I have the following initial value problem:
$$\tag{IVP}\label{IVP}
\begin{cases}
x^\prime(t) = -\sqrt[3]{x}\\
x(0) = x_0
\end{cases}
$$
and I have to show that for every $x_0 \in \mathbb R$ a solution to \eqref{IVP} exists and it is unique.
Existence is not an issue, as the function $f(x) := -\sqrt[3]{x}$ is continuous, hence Peano's Theorem applies. But what about uniqueness?

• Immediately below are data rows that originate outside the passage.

LiZn2AlSe4 (#121) by MACE-MPA-0 (machine-learned potential) => polycrystalline shear modulus in the Voigt-Reuss-Hill approximation 23.32 GPa, polycrystalline Young's modulus (Hill) 60.28 GPa, elastic stiffness c11 66.53 GPa, elastic stiffness c12 36.44 GPa, elastic stiffness c13 40.30 GPa, elastic stiffness c33 69.25 GPa
ZrGaAl2 (#139), at 20 GPa by rVV10 => min. optical phonon freq. at Γ (imag. as negative) 98.90 1/cm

r2SCAN run on hexagonal Ti4CuAl5 (space group P-6m2, no. 187) finished: density ρ = 4.086 g cm⁻³, mean nearest-neighbor separation = 2.763 angstrom, a-axis lattice constant = 2.851 angstrom, c = 22.52 angstrom, average distance from the Ti site to its 12 nearest neighbors = 2.847 angstrom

Calculated properties

When LiGa(NH$_2$)$_4$ (space group #4) is calculated with r2SCAN+rVV10, the B/G ratio is 2.06, the longitudinal wave speed c$_L$ is 3.67 km s⁻¹, the transverse speed of sound is 1.99 km s⁻¹, the mean sound velocity v$_m$ is 2.22 km s⁻¹, the Debye temperature is 325 K and the minimum lattice thermal conductivity is 1.0 W/(m K).
We ran r2SCAN on La3MgNi8 (space group R3m) and found that its average interband contribution to Im(ε) in the 800–2500 nm range is 51.
When TiFe$_4$Pd (space group #216) is calculated with r2SCAN + spin-orbit coupling, the Ti orbital moment for magnetization along the a axis is -0.026 Bohr magnetons, the Fe orbital moment for magnetization along the a axis is 0.042 Bohr magnetons and the Pd orbital moment for magnetization along the a axis is 0.050 Bohr magnetons.
We ran r2SCAN+U on KHg2UCl6 (space group Fm-3m) and found that its μ$_{0M}$ is 0.032 T.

Calculated properties

With PBEsol ΔSCF on r2SCAN+rVV10 geometries, we obtain for an N atom (in C8H25N4Zr; bonded to 2 C and Zr; one of 3 alike) of reacted Zr(NMe2)4 (turned into C8H25N4Zr (with H from the slab, on O)) on silanol-terminated α-quartz SiO2(0001) slab (geminal SiOH: 9.7 nm⁻²) (θ = 0.70 nm⁻²) (remark: not checked against measurements; other products may be lower) a core-level N 1s binding-energy shift (relative to N bonded to 2 C and Zr in gaseous Zr(NMe2)4) of -0.25 eV.

Calculations on F on O's site in amorphous InGaZnO4 of low density (4.75 g/cm³) (at an O site originally bonded to Ga at 1.83 Å, Zn at 2.00 Å, In at 2.06 Å) with HSE06 (relaxed in HSE06) (remark: a learned potential made the glass; not checked against measurements; one site in one model) yield a reaction energy of filling the O vacancy (negative if favourable) (from ½F2, charge 0 when empty and +1 when filled, Fermi level at the conduction band minimum) of -3.95 eV and a reaction energy of filling the O vacancy (negative if favourable) (from ½F2, charge +2 when empty and +1 when filled, Fermi level at the conduction band minimum) of -4.81 eV.

With r2SCAN+rVV10, we obtain for the ligand transfer O* + CF4 → O-CF3* + F*, which hands F to a top Hf atom (originally bonded to 6 O) on clean monoclinic HfO2(-111) surface (1.31 nm² surface cell) (remark: not checked against measurements; the ligand ends on another atom) a reaction energy (from the separated reactants to the product, at the best site found) of -2.68 eV.

With HISS, we obtain for the V_Si–N_Si complex in Si (total spin moment of 0 μB in the +1 charge state and 1 μB in the 0 charge state) (remark: such values missed their lab check) an emission width at 0 K (hole capture at charge 0) of 0.08 eV.

Calculations on an In atom (bonded to 6 O; 3.63 Å from the defect) at an O vacancy holding two H (charge 0; as two H on metals; the missing O was bonded to 4 In; nearest metals In at 2.2 Å, In at 2.2 Å, In at 2.2 Å, In at 2.3 Å and In at 3.7 Å) in amorphous multicomponent oxide with In, Ga and Zn cations in a mole ratio of 4:1:1 with LAK on r2SCAN geometries (remark: such values missed their lab check, which had only other elements; a learned potential made the glass; includes a lasting rearrangement of the glass) yield a quadrupole coupling C_Q of ¹¹⁵In of -181 MHz.

With one-shot HSE06 on r2SCAN+rVV10 orbitals and geometries, we obtain for an m-Hf0.5Zr0.5O2 (001) slab in vacuum (P21/c, 6 cation layers) (alternating Hf and Zr planes, 2×1 supercell, clean surfaces) (remark: not checked against measurements; the k-mesh can miss a band edge) an ionisation energy (face with the higher vacuum level) of 8.58 eV, an ionisation energy (face with the lower vacuum level) of 8.10 eV, an electron affinity (face with the higher vacuum level) of 3.27 eV, an electron affinity (face with the lower vacuum level) of 2.80 eV and a calculated band gap (counting any surface states) of 5.3 eV.

With r2SCAN+rVV10, we obtain for single Sc atom on freestanding graphene with a V3 defect (at the transition state for crossing the sheet) a distance from the sheet's mid-plane of 0.00 Å, a Bader charge of Sc of 1.77 e, a shortest Sc-C distance of 2.07 Å and a deformation energy of the sheet of 1.74 eV.

Calculations on a Zn atom (bonded to 4 O at 1.90 to 2.08 Å) in amorphous multicomponent oxide with In, Ga and Zn cations in a mole ratio of 1:3:6 (melt-quench model no. 3, without defects) with r2SCAN with semicore states (remark: such values missed their lab check; a learned potential made the glass) yield a quadrupole coupling C_Q of ⁶⁷Zn of -15.6 MHz.

Calculations on breakdown of CCHCHC(C)CHC already adsorbed on ruthenium (0001) into CCHCHCCHC* and adsorbed C with rev-vdW-DF2 yield a C-C distance in the transition state (breaking bond) of 2.16 Å, a magnitude of the transition state's imaginary frequency (rigid slab) of 144 cm-1, a net Bader charge on the adsorbate in the transition state of -1.55 e and a zero-point correction to the forward barrier of -0.04 eV.

With r2SCAN, we obtain for Nb (space group Im-3m) (in shear on (110) along [1-11], other stresses relaxed) a volume change (at 1.4% shear strain) of 0.0 %.

Calculations on the B_i defect in cubic Co (space group #225) (ferromagnetic phase, B at its ground-state site, 6 Co in its first shell) with RPBE yield a vibrational energy ħω of B in the fixed host (lowest of three modes) of 77 meV, a vibrational energy ħω of B in the fixed host (middle of three modes) of 77 meV and a vibrational energy ħω of B in the fixed host (highest of three modes) of 77 meV.

With rev-vdW-DF2 on r2SCAN+rVV10 geometries, we obtain for a single W adatom on free-standing monolayer h-BN containing a B monovacancy with its 3 edge atoms substituted by O (remark: the same calculation in r2SCAN+rVV10 missed its lab check; a lower state that displaces an atom of the sheet isn't counted) a binding energy (at its deepest site, against the free atom, positive if bound) of 0.33 eV and an energy relative to an adatom on the pristine sheet (at its deepest site) of 0.02 eV.

With r2SCAN with HSE06 band edges, we obtain for the Li_Mg defect in tetragonal F2Mg (under the most favourable growth conditions for the dopant, Δμ_Li = -5.26 eV and Δμ_Mg = -9.34 eV relative to the elemental phases) (remark: not checked against measurements) a formation energy with Fermi level at valence band top (charge -1) of 3.80 eV and a formation energy with Fermi level in mid gap of -0.94 eV.

With rev-vdW-DF2, we obtain for the reaction MoCp(CO)2* → Mo(CO)2* + (Cp)* on Mo(110) precovered with 11.4 O per nm² (surface cell area 1.75 nm²) (remark: this method puts whole depositions too far uphill; the layer rearranges into a higher form than its reference, and a lower one may exist; the layer has a lower arrangement that the search missed) a reaction energy (each species adsorbed separately) of 1.81 eV.

Calculations on the gas-phase reaction Si(NEt2)(OMe)3 → Si(OMe)3 + NEt2 with a collision-limit estimate on ωB97M(2)//PBE0-D3(BJ) (remark: not checked against measurements) yield a log10 of an upper bound on the high-pressure rate constant in s⁻¹ (200 °C) of -27.0, a log10 of an upper bound on the high-pressure rate constant in s⁻¹ (300 °C) of -18.7 and a log10 of an upper bound on the high-pressure rate constant in s⁻¹ (400 °C) of -12.9.

Calculations on the reaction Ni(dmap)2* → Ni(CH3N(CH3)CHCH(CH3)O)(dmap)* + H* on Ni/Si-terminated NiSi(111) precovered with 2.6 Si per nm² (1.54 nm² cell, dmap: 1-dimethylamino-2-propoxide) with RPBE//rev-vdW-DF2 yield an activation barrier from the adsorbed reactant of 2.41 eV and an energy of the transition state relative to the gas-phase reactant of 2.11 eV.

With B3LYP-D4/C-PCM, we obtain for the reaction of H3PO4 with In(OH)2(H2O)–OIn(OH)2(H2O) (model compound for In2O3) that cleaves the In–O linkage in aqueous solution (plus 3 explicit H2O, etchant conc. 1 M, route beginning with attachment of the incoming group to the metal) (remark: this method missed its lab check; the metal has fewer neighbors than in many solids, so may react far more easily than its film; the metal may hold too few waters; ωB97M-V's barriers on metals are below measured ones; forms with a further bridge, which can be much lower, were left out) a Gibbs energy rise at 25 °C (between the two points that set ωB97M-V's barrier) of 31.5 kJ/mol.

With r2SCAN, we obtain for Rh(Zn) Σ11 (113)/[1-10] symmetric tilt grain boundary, fcc Rh host with Zn at the boundary (one impurity atom per 0.84 nm²) (remark: not checked against measurements) a free-surface segregation energy from a substitutional site in bulk Rh (negative if bound) (solute at its most stable site on either fracture surface) of -0.68 eV.

With PBEsol, we obtain for polar orthorhombic (Pca21) Hf0.5Zr0.5O2 with Ca on 3.12% of the cation sites and compensating vacancies on 1.56% of the O sites ((111) film at -3% biaxial strain, one quasi-random Zr16Hf15CaO63 cell, single domain, axis 1 the long one and 3 along the polarization as counted from fluorite) (remark: not checked against measurements) an elastic constant C44 of 81 GPa, an elastic constant C55 of 82 GPa and an elastic constant C66 of 117 GPa.

With r2SCAN-D4/SMD//B3LYP-D4, we obtain for the aqueous cleavage of the P-O bond of PO(OH)2-OPO(OH)2 (a cluster model of phosphosilicate glass) by water (3 further explicit waters, in pure water, an alternative to the lowest path found, dissociative path) (remark: this method missed its lab check; rough, as a constrained structure stands in for a saddle) a Gibbs energy barrier at 25 °C (largest rise from the reactants or any minimum reached first) of 118.8 kJ/mol.

Calculations on a Ga atom (neighbours O at 1.83, 1.87, 1.87 and 1.88 Å; nearest metal Ga at 3.01 Å; 4.72 Å from the defect) at an O vacancy (charge +1; the missing O was bonded to 1 In and 2 Ga; nearest metals In at 2.0 Å, Ga at 2.0 Å, Ga at 3.1 Å, Ga at 3.1 Å and Ga at 3.5 Å) in amorphous indium-gallium oxide (1:5 In:Ga) with HSE06 on r2SCAN geometries (remark: a learned potential made the glass; this form is never the stable one in HSE06) yield a net s spin on the atom (in its PAW sphere) of 0.007 electrons, a net p spin on the atom (in its PAW sphere) of 0.006 electrons and a net d spin on the atom (in its PAW sphere) of 0.001 electrons.

With rev-vdW-DF2//r2SCAN+rVV10, we obtain for HNEtMe adsorbed on Si0.5Ge0.5(100)-(2×1), with one H on each dimer atom (adsorbed without dissociation, 0.82/nm²) (remark: not checked against measurements; one random arrangement of the alloy) an adsorption energy (negative if bound) of -0.34 eV.

With HSE06-D3(BJ)//r2SCAN+rVV10, we obtain for the reaction C5HF6O2* + H2 → Hhfac + H* at a full inhibitor layer of hexafluoroacetylacetone (enol) (bound by Hhfac + OH* → C5HO2F6* + H2O; 2.7 per nm²) on a-Al2O3 with a surface OH coverage of 7.2 per nm² (1.11 nm² supercell) (remark: r2SCAN+rVV10 missed its lab check on layers' densities and losses; one patch of a glass that a learned potential made; the slab has a lower form) a transition-state energy (relative to the separated reactants) of 1.59 eV, a largest barrier from a minimum on the path itself of 1.43 eV, a reaction energy (from the separated reactants to the adsorbed products) of 1.51 eV, a reaction energy (from the separated reactants to the separated products) of 1.80 eV and a desorption energy of the gaseous product of 0.29 eV.

With optB88-vdW//rev-vdW-DF2, we obtain for cleavage of SiCl2CH3* into CH3* and SiCl2* on MnP-type RhSi(011) terminated by Si (axis convention b < a < c) (remark: the same calculation in rev-vdW-DF2 missed its lab check) an activation barrier from the adsorbed reactant of 0.92 eV.

Calculations on TiO2 (anatase) with mixed substitutional and interstitial Sc doping (3 in place of Ti and 1 interstitial per 16 f.u.) (energetically preferred among sampled configurations, mechanically free, P1 structure, axes a ≤ b of the anatase parent cell) with LDA (remark: not checked against measurements) yield a lattice constant a of 3.801 Å, a lattice constant b of 3.869 Å, a lattice constant c of 9.475 Å, a volume per formula unit of 34.83 Å³ and a largest deviation of a cell angle from 90° of 0.1 degrees.

Calculations on antipolar orthorhombic (Pbca) HfO2 with Ga on 12.5% of the cation sites and Ta on 12.5% of the cation sites (stress-free, one quasi-random Hf24Ga4Ta4O64 cell) with r2SCAN+rVV10 yield an effective coordination number of O of 3.4 and a mean bond length of O of 2.105 Å.

Calculations on the gas-phase ion-pair formation e⁻ + Nb(NMe2)3 → Nb(NMe2)2⁺ + NMe2⁻ + e⁻ with r2SCAN-D4//ωB97X-D3(BJ) (remark: not checked against measurements) yield a thermochemical threshold energy at 0 K of 8.31 eV.

Calculations on the reaction MoOF4 → MoOF3* + F* on bare TiN(100) slab (A = 1.16 nm², P = 10 Pa) with transition-state theory on rev-vdW-DF2//r2SCAN+rVV10 (remark: this method missed its lab check on sticking probabilities) yield a Arrhenius activation energy of the reaction from the adsorbed state (250 °C) of 0.91 eV, a log10 of the rate constant of the reaction from the adsorbed state in s⁻¹ (250 °C) of 3.7, a log10 of the reverse rate constant in s⁻¹ (250 °C) of 0.3 and a log10 of the forward rate per site in s⁻¹, ignoring the reverse reaction (250 °C) of 3.6.

With r2SCAN+rVV10, we obtain for polar Pca2₁ ZrO2 with cation-site Y and anion-site F fractions of 6.25% and 3.12% respectively (zero stress, single Zr30Y2O62F2 SQS, homogeneous polarization switching via Pbcm, O ions crossing the cation planes) (remark: not checked against measurements) a switching barrier of 126.0 meV per formula unit, an energy of the reversed state relative to the start, with the dopants left in place of 0.0 meV per formula unit and a spontaneous polarization (half the charge switched along c) of 64.6 μC/cm².

With BEEF-vdW on rev-vdW-DF2 geometries, we obtain for an ordered monolayer of the amine C6H7N (R-NH2 → RNH2*, R = phenyl) on TiO2(101) (anatase, clean surface) (remark: this kind of calculation missed its lab check) a packing density with the lowest energy per molecule (out of 2.58, 3.45 and 5.17) of 2.58 molecules/nm².

Calculations on the reactant complex of the gas-phase reaction Al(CH3CH(CH3)O)(CH3)2 + Si(NH2)4 → Al(CH3CH(CH3)O)(CH3)(NH2) + Si(CH3)(NH2)3 (singlet; second reactant: a molecular model of an amino group; surface modeled: silicon nitride) with r2SCAN-D4//ωB97X-D3(BJ) (remark: not checked against measurements) yield an enthalpy at 298 K relative to the separated reactants of -119.8 kJ/mol.

Calculations on the gas-phase reaction Mo(Me-amd)3 + H2 → MoH(Me-amd)2 + HMe-amd (Me-amd: N,N'-dimethylacetamidinato) with transition-state theory on PBE0-D3(BJ) (remark: not checked against measurements; oxidative addition wasn't searched) yield a log10 of the rate per molecule in s⁻¹ under 100 Pa of the co-reactant (200 °C) of -12.8, a log10 of the rate per molecule in s⁻¹ under 100 Pa of the co-reactant (300 °C) of -10.0 and a log10 of the rate per molecule in s⁻¹ under 100 Pa of the co-reactant (400 °C) of -8.0.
Cs<sub>3</sub>AuI<sub>2</sub> (space group I4/mmm)
functional: r2SCAN meta-GGA
volume per atom: 56 A^3/atom

NaSeO<sub>4</sub> (space group P-1)
functional: MACE-MPA-0 (machine-learned potential)
formation energy from the elements: -1.1 eV/atom

Ga<sub>5</sub>As<sub>4</sub>Sb (space group Imm2), lattice parameters set to Al<sub>5</sub>As<sub>4</sub>Sb values
functional: HSE06 hybrid DFT
calculated min. direct gap: 0.841 eV

SnCl<sub>3</sub> (space group C2/m), at 4 gigapascals
functional: r2SCAN+D3(BJ)
remark: doubtful: the cells may differ in a second way, such as a distortion that only some of them made, so their differences needn't come from the stated change
volume per atom: 25 A^3/atom

MgScCu<sub>4</sub> (space group F-43m), under uniaxial strain of +2% in the [111] direction
functional: DFT (PBEsol)
calculated energy gap: 0.0 eV

GeS2 (space group Fdd2), +4.5% shear strain between [001] and [010]
functional: r2SCAN meta-GGA
remark: without LO-TO splitting
top zone-centre optical mode: 434 cm-1

Sc<sub>4</sub>Sb<sub>3</sub>S (space group Cmmm)
functional: r2SCAN meta-GGA
formation energy from the elements: -1.3 eV/atom

B3AlN3As (space group Cm)
functional: r2SCAN meta-GGA
density of states N(E) averaged over approximately E<sub>F</sub> ± 0.2 eV: 0.012 states/eV per atom

CoMn<sub>3</sub>Ni<sub>4</sub> (space group P4/mmm), under uniaxial strain of +0.8% in the [110] direction
functional: DFT-LDA
remark: not the ground state
net magnetic moment μ: 0.9 μ_B/atom

Li<sub>2</sub>RaGeSe<sub>4</sub> (space group I-42m), biaxially strained by +1.6% in the (001) plane
functional: HSE06 hybrid DFT
calculated min. direct gap: 2.417 eV
E(ε) − E(0): 2.697 meV atom⁻¹
avg. in-plane stress (+ = tension): 0.992 GPa

HfTi<sub>4</sub>S<sub>4</sub>Se<sub>6</sub> (space group P3m1), under uniaxial strain of -3.6% in the [1-100] direction
functional: r2SCAN+rVV10
density of states N(E) averaged over approximately E<sub>F</sub> ± 0.4 eV: 0.273 states/eV per atom

BaMgSe2 (space group P63/mmc)
functional: SG4
lowest ω<sub>opt</sub>(Γ) (< 0 if imaginary): 48.88 cm-1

tetragonal NbMoCo6 (space group P4/mmm, No. 123); r²SCAN; E_form 0.08 eV/atom
tetragonal Lu5Se4O (space group I4/mmm, No. 139); WC (remark: doubtful: it includes the strain energy of another functional's geometry); E_form -1.81 eV/atom
trigonal Mn2W7 (space group P-3m1, No. 164); PBEsol; E_form 0.13 eV/atom
UAgCu4 (space group F-43m); r²SCAN (remark: not the ground state; doubtful); E_form 0.04 eV/atom
orthorhombic ordered Hg0.8Cd0.2Se0.8Te0.2 (space group Imm2, No. 44); PET-OMat-S+D3(BJ) (machine-learned potential); E_form -0.20 eV/atom
CoPdFe6Pt2Ni6 (space group Cm); PBEsol; E_form -0.03 eV/atom
tetragonal Ta8CP3 (space group P422, No. 89); r²SCAN; E_form -0.49 eV/atom
tetragonal Mg2Co2Pb (space group P4/mbm, No. 127); HSE06 (remark: doubtful: the cell isn't fully relaxed); E_form 0.08 eV/atom
orthorhombic In4NAs3 (space group Pmm2, No. 25); HSE06 (remark: doubtful: it includes the strain energy of another functional's geometry); E_form -0.15 eV/atom
cubic Hf2Pt6B (space group Fm-3m, No. 225); LDA (remark: doubtful: it includes the strain energy of another functional's geometry); E_form -0.75 eV/atom
Mo2SnB (space group R3m); r²SCAN; E_form -0.09 eV/atom
orthorhombic ordered CdSe0.125Te0.875 (space group Fmm2, No. 42); r²SCAN; E_form -0.58 eV/atom
cubic MoFe4Au (space group F-43m, No. 216); MACE-MPA-0 (machine-learned potential); E_form 0.08 eV/atom
CsNa2As (space group Fm-3m); LDA; E_form -0.42 eV/atom
monoclinic SnZrSe4 (space group C2/m, No. 12); rev-vdW-DF2; E_form -0.79 eV/atom
Cd2SeTe (space group P3m1); HSE06; E_form -0.66 eV/atom
tetragonal LuTi2Ir2 (space group I4/mmm, No. 139); HSE06; E_form -0.93 eV/atom
tetragonal Fe5Ga2Ge (space group I4/mmm, No. 139); SevenNet-0 (machine-learned potential); E_form -0.13 eV/atom
VSiC2 (space group R3m); PBEsol; E_form 0.09 eV/atom
tetragonal Pt3Ni5 (space group I-4m2, No. 119); LDA (remark: doubtful: it includes the strain energy of another functional's geometry); E_form -0.05 eV/atom
tetragonal CdZrN2 (space group I41/amd, No. 141); PET-OMat-S (machine-learned potential); E_form -0.71 eV/atom
orthorhombic La3Pd4Cu4 (space group Immm, No. 71); SevenNet-0 (machine-learned potential); E_form -0.53 eV/atom
SrCaLa2Ag2S6 (space group Pm); AM05 (remark: doubtful: it includes the strain energy of another functional's geometry); E_form -1.63 eV/atom
C7H8O2Se (space group P-1); r2SCAN+D3(BJ); E_form -0.21 eV/atom
orthorhombic ordered AlP0.875As0.125 (space group Fmm2, No. 42); MS0; E_form -0.79 eV/atom
monoclinic In2GaP2As (space group Cm, No. 8); r²SCAN; E_form -0.40 eV/atom
trigonal Au3Ag4Pd2In3 (space group P3m1, No. 156); r²SCAN; E_form -0.07 eV/atom
triclinic ordered SnPbSe0.25S0.25Te1.5 (space group P-1, No. 2); PET-MAD-S 1.6 (machine-learned potential); E_form -0.42 eV/atom
trigonal ordered Zr0.5Ti2.5C2 (space group P3m1, No. 156); LDA; E_form -0.74 eV/atom
monoclinic SrCa2Te3 (space group C2/m, No. 12), C2/m configuration; MACE-MPA-0 (machine-learned potential); E_form -1.70 eV/atom
hexagonal MgZrPd2 (space group P63/mmc, No. 194); RPA@r2SCAN; E_form -0.67 eV/atom
tetragonal Ga4N2AsSb (space group P-4m2, No. 115); r²SCAN; E_form -0.06 eV/atom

hexagonal Nb6Mn6ZnGaSi4 in P-62m by r2SCAN → net moment 1.0 μB/atom
Ba2P in I4/mmm by r2SCAN+rVV10 (remark: the magnetic order is undecided) → net moment 0.1 μB/atom
trigonal bismuth copper tin sulfide (BiCu3SnS4) in P3m1 by r2SCAN+rVV10 → net moment 0.0 μB/atom
triclinic bismuth tin oxide (Bi2SnO4) in P1 by r2SCAN+rVV10 → net moment 0.0 μB/atom
YScMnNiIr in C2 by r2SCAN → net moment 0.0 μB/atom
trigonal tungsten oxide (WO) in P-3m1 by r2SCAN → net moment 0.0 μB/atom
zincblende SrO by r2SCAN+rVV10 → net moment 0.0 μB/atom
tetragonal gold indium telluride (AuInTe2) in I-42d by r2SCAN+rVV10 → net moment 0.0 μB/atom
monoclinic bismuth palladium hafnium selenide (Bi2PdHfSe6) in C2/m by r2SCAN+rVV10 → net moment 0.0 μB/atom
monoclinic BiAuO(SO4) in C2/m by r2SCAN+rVV10 → net moment 0.0 μB/atom
hexagonal gallium oxide (Ga3O4) in P63mc by r2SCAN → net moment 0.0 μB/atom
monoclinic C12H8N4S2 in P21/c by HSE06+D3 → net moment 0.0 μB/atom
monoclinic barium tungsten oxide (BaW2O7) in C2/c by r2SCAN → net moment 0.0 μB/atom
monoclinic Ga2AlSbTe6 in Cm by r2SCAN+rVV10 → net moment 0.0 μB/atom
rhombohedral copper cobalt selenide (Cu3Co6Se8) in R-3m by r2SCAN → net moment 0.0 μB/atom
monoclinic gallium carbide (Ga3C) in C2 by r2SCAN → net moment 0.0 μB/atom
monoclinic mercury sulfide (HgS) in C2/c by r2SCAN+rVV10 → net moment 0.0 μB/atom
Ti5Ge in C2/m by r2SCAN (remark: the magnetic order is undecided) → net moment 0.0 μB/atom
monoclinic PtGa2SiS6 in P21/c by HSE06+D3 → net moment 0.0 μB/atom
orthorhombic titanium ruthenium phosphide (TiRu2P3) in Pnma by r2SCAN+rVV10 → net moment 0.0 μB/atom
triclinic strontium molybdenum oxide (SrMo2O4) in P1 by r2SCAN → net moment 0.0 μB/atom
orthorhombic calcium iron rhodium boride (Ca2FeRh4B4) in Fmmm by PBEsol → net moment 0.0 μB/atom
orthorhombic TlFeO(CO3) in Pnma by r2SCAN+U → net moment 0.0 μB/atom
monoclinic cobalt gallium tin antimonide (CoGaSn2Sb3) in Cm by r2SCAN+rVV10 → net moment 0.0 μB/atom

Here are my considerations. As long as the solution is positive/negative it is decreasing/increasing. Let us suppose $x_0<0$. Then for $t$ small enough it remains negative so that I can divide
$$
\frac{x^\prime(t)}{\sqrt[3]{x}} = -1
$$
which by integration yields
$$
\int_{x_0}^{x(t)} \frac{dy}{\sqrt[3]{y}} = – t, \qquad \text{i.e. } x(t) = \left(-\frac{2}{3}t + x_0^{2/3}\right)^{3/2}
$$
and here comes already a problem: the formula I have found implies $x\ge 0$ (it is a square root!). Where am I mistaken? How can I show uniqueness? Thanks.
Best Answer
For $x_0 = 0$ there is multiplicity of solutions. Indeed, one solution is $x(t) \equiv 0$, and another one is $$ y(t) := \begin{cases} (-\frac{2}{3} t)^{3/2}, & \text{if}\ t < 0,\\ 0, & \text{if}\ t \geq 0. \end{cases} $$